Holy crap. And that’s using Big Bang assumptions. Essentially an admission that when it comes to astronomy, everything is up for grabs.
The astronomers carried out two sets of observations in the same region, hunting for light emitted by galaxies born 10 billion years ago.
[Translation for non-Big Bangers: They were hunting for high-redshift objects.]
The first looked for so-called Lyman-alpha light, the classic telltale used to compile cosmic maps, named after its U.S. discoverer, Theodore Lyman.
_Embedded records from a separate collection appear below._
As2SSc3 (space group Immm), pressurized to 10 GPa by HSE06 -> volume 18 Å³ per atom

Compound; Space group; Case; Theory; Remark; Ionization energy [eV]
CuGeAsS; R3m, rhombohedral; (112̄0) face, 3.8 Å film; r2SCAN+SOC; -; 5.41
LaBiO3; Pnma; (100) surface, 12.9 Å film; DFT-r2SCAN; -; 5.51
BiSO₃F; P2₁/m, monoclinic; (010) face, 14.2 Å film; HLE16; -; 8.08
ordered HgSe₀.₅Te₀.₅; Pmn2₁, orthorhombic; (100) face, 13.4 Å film; LAK; -; 5.18
ordered Sn₀.₅Ge₀.₅Te; Fdd2, orthorhombic; (100) face, 19.4 Å film; HISS+SOC; -; 4.78
In2TeSe; Cm; sheet, 4 layers; r2SCAN+D3(BJ); doubtful; 5.35
TiNbO₄; Pmma, orthorhombic; (100) face, 5.8 Å film; DFT-HSE06; -; 4.37
K₂NaScF₆; I4/m, tetragonal; (100) face, 11.9 Å film; DFT-PBEsol; -; 6.80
Simulation summary

ordered PbZr0.5Ti0.5O3 (P4mm), -2.4% isotropic strain within the (100) plane; DFT (PBE); calculated direct band gap: 2.278 eV
NbCrGe (P-62m), under uniaxial strain of +4.5% in the [0001] direction, other dimensions fixed; TPSS; calculated electronic band gap: 0.00 eV
Sb2SeTe2, sheet; WC; electron affinity (EA): 4.38 eV
ordered Ga1.5Al0.5BN3 (Cm); HSE06@PBE; calculated electronic band gap: 2.82 eV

Computed values

At the PBEsol level, YInN2 (C2/m) (-1% uniaxial strain along [100]) shows a d<sub>max</sub> from Y to its first coordination shell of 2.468 Å and an average Poisson strain of 0.244 %.

At the PBEsol level, YScAlN<sub>3</sub> (yttrium scandium aluminum nitride) (No. 44) (+2.4% uniaxial strain parallel to [001]) shows a d<sub>max</sub> from Y to its first coordination shell of 2.397 Å and an average Poisson strain of -0.506 %.

According to PBEsol, Y<sub>2</sub>Sc<sub>3</sub>N<sub>5</sub> (yttrium scandium nitride) (No. 12) (-1.5% uniaxial strain parallel to [100]) has a d<sub>max</sub> from Y to its first coordination shell of 2.429 Å and an average Poisson strain of 0.308 %.

At the r2SCAN level, Y<sub>4</sub>AsO<sub>4</sub>Cl (No. 10) (+0.5% uniaxial strain parallel to [010]) shows a d<sub>max</sub> from Y to its first coordination shell of 2.355 Å and an average Poisson strain of -0.137 %.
Computed values

Crystal & Space group & Case & Functional & Work function [eV] \\
\hline
ScAu2In & Fm-3m & (211) surface & r²SCAN & 4.05 \\
(121) Fe1 Pt4 surface & I4/m, No. 87 & - & r²SCAN & 5.43 \\
Nb5Te4 & I4/m & (110) surface & r²SCAN & 3.85 \\
(201) Hf2 N3 Sc2 surface & C2/m, No. 12 & - & r²SCAN & 2.88 \\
Calculated properties

Rn [No. 194] (at 3 GPa) was studied in optB86b-vdW (remark: without LO-TO splitting), where its highest Γ-point phonon frequency equals 70 cm^-1.
NbRuSi [No. 187] (+3% biaxial strain in the (10-10) plane, other dimensions held) was studied in PBEsol (remark: without LO-TO splitting), where its highest Γ-point phonon frequency equals 347 cm^-1.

Lyman-alpha is energy released by excited hydrogen atoms.
The second observation used a special camera called HAWK-1 to look for a signature emitted at a different wavelength, also by glowing hydrogen, which is known as the hydrogen-alpha (or H-alpha) line.
The second sweep yielded a whole bagful of light sources that had not been spotted using the Lyman-alpha technique.
They include some of the faintest galaxies ever found, forged at a time when the universe was just a child.
[Translation for non-Big Bangers: they found a bunch of low luminosity, high-redshift objects this way, which rogue astronomers Arp et al. would say is just what they’d heretically expect of matter newly created/ejected from active galactic nuclei (”Moreover, the closest and therefore most recent ejections have the highest relative redshifts, and the lowest intrinsic luminosities.”) , essentially the opposite of the mainstream’s interpretation of the great Rorschach Test in the sky. Based on this and Arp’s observational evidence, we would expect many of these “background” galaxies the mainstream just found to actually be objects ejected from foreground galaxies, but with higher redshifts and so assumed by the mainstream to be background. They will in general tend to be just a few arcseconds away from the foreground galaxies, which will also be criss-crossed with ejection lines of quasars. That’s the smell of pure heresy people.]
The astronomers conclude that Lyman-alpha surveys may only spot just a tiny number of the total light emitted from far galaxies. Astonishingly, as many as 90 percent of such distant galaxies may go unseen in these exercises.
“If there are 10 galaxies seen, there could be a hundred there,” said Hayes.
And we’re supposed to trust them on dark matter?